Reputation: 67
I have a target string, say target = 'apple'
and I have a list of candidate strings, say candidate_list = ['orange', 'banana', 'apple1', 'pineapple']
. I am calculating cosine similarity between target
and iterating over each string in candidate_list
using the following code.
def calculate_cosine(c, h):
vec = CountVectorizer()
label_dictionary = vec.fit([c, h])
c_vector = label_dictionary.transform([c]).toarray()
h_vector = label_dictionary.transform([h]).toarray()
cx = lambda curr, hist: round(
numpy.inner(curr, hist) / numpy.LA.norm(curr) * numpy.LA.norm(hist), 3)
return cx(c_vector, h_vector)
My question is, is there a way to do this without iterating over the candidate_list
on the lines of Array Broadcasting or like Matrix Operation.

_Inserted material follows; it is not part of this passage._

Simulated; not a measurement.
{"formula": "Co5Ge", "space_group": "Cmmm", "property": "magnetic moments under pressure", "method": {"name": "r²SCAN, from cells of slightly less and more volume with the shape and atoms relaxed, at 0 K", "program": "dft", "known_error": "In our tests of r²SCAN on three strongly magnetic metals, the net moment's fall with pressure was within 12% of the measured one in two of them, but three times too small in YFe₂, and in 29 crystals whose d ln m/d ln V was 1 or more, another meta-GGA found no magnetic order in half, and typically differed by a factor of two in the rest."}, "notes": ["The remaining notes are on the crystal's structure and ground state.", "r²SCAN puts the magnetic metals Cr, Fe and Co too low in energy beside many of their compounds, so one that has been made can seem unstable, most of all where that element is among its competing phases.", "r²SCAN can give a metal moments that are too large, or that the real one lacks, and can choose the wrong order."], "caution": "Some of these results are doubtful; see the notes after them.", "structure": {"cell": {"a": 3.592, "b": 10.497, "c": 3.604}, "sites": [["Co", "2a", 0, 0, 0], ["Co", "4i", 0, 0.3288, 0], ["Co", "4j", 0, 0.1718, 0.5], ["Ge", "2c", 0.5, 0, 0.5]], "relaxed_in": "r²SCAN", "starting_structure": "a calculated one from the Alexandria database"}, "values": {"log_moment_slope_with_log_volume": 0.62, "hydrostatic_bulk_modulus_GPa": 180}, "ground_state": {"method": "r²SCAN", "program": "dft", "energy_above_hull_meV_per_atom": 69, "magnetic_order": "ferromagnetic"}, "notes_on_the_results": {"notes": ["With 2% less and more volume (steps of 0.02 in ln V), and the shape and atoms relaxed, in the same magnetic order, the pressure changes by +3.69 and −3.49 GPa, which is a bulk modulus of 180 GPa. Each 1% of volume changes a by 0.26%, b by 0.44% and c by 0.30%.", "The integral of the spin density's size, which is 1.59 μB per atom, changes by −1.34% when squeezed and by +1.12% when stretched, so d ln m/d ln V is 0.62. The net moment changes by −0.131 and +0.102 μB per formula unit.", "Its elastic constants didn't settle whether the structure is mechanically stable, and these results are for it with its symmetry kept."]}, "run_times": {"this_property": ["r²SCAN relaxation in a fixed cell, 8 runs (6 atoms, 1,344 k-points, spin-polarised): from 27 s (2 steps) to 30 s (3 steps) on 16 vCPUs, summing to 3.8 min."]}}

I am asking this since my current implementation (looping over the candidate_list
) is not fast enough for my application.
Thanks.
Upvotes: 4
Views: 1689
Reputation: 86320
Scikit-learn contains efficient code for computing the cosine similarity between groups of vectors; it's in the sklearn.metrics.pairwise
submodule.
Here's a fast approach for your problem:
from sklearn.feature_extraction.text import CountVectorizer
from sklearn.metrics import pairwise_kernels
candidate_list = ['orange', 'banana', 'apple1', 'pineapple']
target = 'apple'
vec = CountVectorizer(analyzer='char')
vec.fit(candidate_list)
pairwise_kernels(vec.transform([target]),
vec.transform(candidate_list),
metric='cosine')
# array([[ 0.3086067 , 0.30304576, 0.93541435, 0.9166985 ]])
Note that I used CountVectorizer(analyzer='char')
to count characters rather than words, because it seemed more appropriate for your example data.
Upvotes: 4